To further validate our algorithm, we also provide objective measurements. Peak signal-to-noise ratio (PSNR) and root mean square (RMS) error are traditional quantitative measures of accuracy, and by comparing their values for the above images, we can conclude that the proposed EGPR algorithm yields interpolated pixel values that are much closer to their original high-quality values than those obtained with the bilinear algorithm, GPR algorithm, and ICBI algorithm. Tables 1 and 2 summarize the PSNR and RMS values for each algorithm at different magnification factors and for each image. It can be observed that the PSNR values for images obtained using the EGPR algorithm are the highest, and those using the bilinear algorithm are the lowest. Further, RMS values for images obtained using the EGPR algorithm are the lowest, and those using the bilinear algorithm are the highest. Overall, it can be clearly demonstrated that our new method outperforms the other three algorithms.

MSSIM [25] is an image quality assessment index which assesses the image visibility quality from an image formation point of view under the assumption of the correlation between human visual perception and image structural information. We compared the MSSIM obtained using the EGPR algorithm at different scale values with the corresponding values obtained using the bilinear, GPR, and ICBI algorithms, as shown in Table 3. It is noted that our new algorithm achieves a greater MSSIM than the other three algorithms, and the results show that the images obtained using our algorithm are closer to the original high-resolution images in terms of image structure similarity.

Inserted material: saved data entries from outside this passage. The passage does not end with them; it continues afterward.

Compound; Space group; System; Functional; Result; measured
C1 Na4 O4; I-42m, no. 121; -; PBE; formation energy -1.41 eV per atom; -
double perovskite Ba2NiOsO6; -; -; r2SCAN; "largest atomic moment 1.71 μB; magnetisation 0.36 T; size of the spin polarisation at Fermi level 100 %; lead of parallel spins over the best other order 22 meV per magnetic atom"; "ordered moment 2.13 μB (for Ni, 5 K, neutron powder diffraction in 45 kOe); Ba2NiOsO6 (P-3m1): saturation moment per atom 0.071 μB (powder, 5 K, SQUID isothermal magnetization)"
Nb4NiSi (niobium nickel silicide); P4/mcc, no. 124; -; PBE; formation energy -0.38 eV per atom; -
Lu-Ir compound Lu5Ir3; P6_3/mcm, no. 193; -; r2SCAN; magnetic moment 0.00 μB per atom; -
Fe-Co-Pd compound FeCo2Pd; Fm-3m, no. 225; -; r2SCAN; "largest atomic moment 3.06 μB; magnetisation 1.65 T; size of the spin polarisation at Fermi level 68 %; lead of parallel spins over the best other order 198 meV per magnetic atom"; -
O1 S1 Th1; P4/nmm, no. 129; -; r2SCAN; theoretical band gap 1.53 eV; band gap 2.22 eV (single crystal, single-crystal optical absorption)
A15 V3Ge; Pm-3n, no. 223; -; r2SCAN; "density 7.05 g/cm³; cohesive energy 4.86 eV/atom; states at Fermi level 1.31 per eV per atom"; -
alpha-KHF2; I4/mcm, no. 140; -; r2SCAN; volume 13.3 Å³ per atom; volume 13.68 Å³/atom (diffraction)
Fe2O3 (iron oxide); C2/m, no. 12; -; PBE; volume 11.0 Å³ per atom; Fe2O3 (R-3c): volume 10.06 Å³/atom (diffraction)
La-Mg-Pd compound LaMgPd2; Fm-3m, no. 225; -; PBE; "density 7.25 g/cm³; energy above competing phases 100 meV/atom; cohesive energy 3.96 eV/atom; states at Fermi level 0.54 per eV per atom"; -
Chevrel-phase PbMo6Se6S2; -; (10-11) face; learned potential, on a structure that it relaxed and DFT didn't; adsorption energy of H by a learned potential, on a structure that it relaxed and DFT didn't 0.12 eV; -
Li2AlCrO4 (lithium aluminum chromium oxide); P2/m, no. 10; double counting: following, kelvin: 600; PBEsol+DMFT at 600 K; "magnetic ions' share of the states at the poorer edge of the gap by DMFT, taken as 0 if there is no gap or a wide band sets it 80 %; mean lasting moment of the Cr atoms by DMFT 2.9 μB"; -
Cl6 F6 S2; P1, no. 1; -; r2SCAN+D4; volume 21.4 Å³ per atom; -
O6 Pd1 Si2; C2/m, no. 12; -; r2SCAN+rVV10; volume 12.1 Å³ per atom; -
Fe(OH)Cl; Cmc21; -; r2SCAN+U+rVV10; "largest atomic moment 3.46 μB; magnetisation 0.00 T; lead of parallel spins over the best other order -1 meV per magnetic atom"; -
MgNiH2 (magnesium nickel hydride); P4/mmm, no. 123; -; r2SCAN; formation energy -0.20 eV per atom; -
Ba2AgSb (barium silver antimonide); Fm-3m, no. 225; -; HSE06; theoretical least direct gap 0.90 eV; -
BaPtN; Cmcm; -; r2SCAN+rVV10; volume 22.5 Å³ per atom; -
NaMg2InTe4; I-42m; -; r2SCAN+rVV10; "density 4.09 g/cm³; energy above competing phases 26 meV/atom; cohesive energy 3.03 eV/atom"; -
Pd-Pt-Zn compound PdPtZn; Pnma, no. 62; -; PBE; volume 14.8 Å³ per atom; -
La2C (lanthanum carbide); P-3m1, no. 164; -; r2SCAN+rVV10; volume 27.3 Å³ per atom; -
K2CdPdF6 (potassium cadmium palladium fluoride); P4/mmm, no. 123; -; r2SCAN; formation energy -2.40 eV per atom; -
BaPd2P4 (barium palladium phosphide); I4/mmm, no. 139; -; r2SCAN; volume 19.9 Å³ per atom; -
Cs2AgCrI6 (cesium silver chromium iodide); P-3m1, no. 164; -; r2SCAN+rVV10; theoretical band gap 0.99 eV; -
NaCrF6; R-3; -; r2SCAN+U; "energy to give off F2 1.32 eV per molecule; mass that the first step gives off as F2 10.1 %"; -
Sc3CoAl3Si2; P-62m; -; PBE; magnetic moment 0.00 μB per atom; -
Yb5Si3C; P63/mcm; -; r2SCAN; volume 21.4 Å³ per atom; -
Rb3TaTe4 (rubidium tantalum telluride); I-43m, no. 217; -; r2SCAN+rVV10; magnetic moment 0.00 μB per atom; -
B2 O3; Fdd2, no. 43; -; r2SCAN; formation energy -2.51 eV per atom; B2 O3 (hexagonal, P3121): formation enthalpy -1273.5 kJ/mol, or -2.6398 eV/atom (298 K)
iridarsenite (IrAs2); -; -; r2SCAN+rVV10; "density 10.83 g/cm³; energy above competing phases -123 meV/atom; cohesive energy 5.13 eV/atom"; density 10.9 g/cm³ (iridarsenite, calculated from X-ray cell)
zinc-blende BP; -; -; r2SCAN+rVV10; formation energy -0.49 eV per atom; formation enthalpy -115 kJ/mol (give or take 0.024, from β-rhombohedral boron and white phosphorus, at 298 K, by fluorine combustion calorimetry)
As1 B1 O3; P1, no. 1; -; r2SCAN; volume 23.3 Å³ per atom; -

In addition, Figure 7 clearly demonstrates the quantitative assessment results for each image at different magnification levels. In this figure, the blue dots represent the quality scores of the images obtained using the comparison algorithms, and the red dots represent those obtained using our algorithm. Our interpolation algorithm is notably superior to the other algorithms, according to all three objective measurements. The proposed algorithm therefore yielded encouraging performance in terms of image visualization and quantitative quality assessment, making it a competitive image interpolation algorithm.

5. Conclusions

In this paper, we have presented a novel EGPR method for image interpolation. The main feature of this new algorithm is its ability to obtain relatively high prediction accuracy of the unknown pixels by fully utilizing underlying image patch information. The implementation process involves two steps: training and prediction. The former creates a GPR model using only single-image data as the training set, and the latter combines energy computation with the acquired model to produce a high-resolution image. Experiments have shown that our algorithm can yield encouraging performance not only in terms of image visualization but also in terms of PSNR, RMS, and MSSIM quality measures. However, better image interpolation comes at the expense of greater algorithm complexity. Methods of improving the algorithm efficiency need further investigation. In future, we can improve this algorithm to address the problem of the interpolation of image sequences. Images in the same sequence are also subject to the recurrence phenomenon, whereby images contain spatial-temporal correlation [26]. We believe that this problem can be addressed using the improved EGPR algorithm by finding an appropriate energy-driven computation and training mode.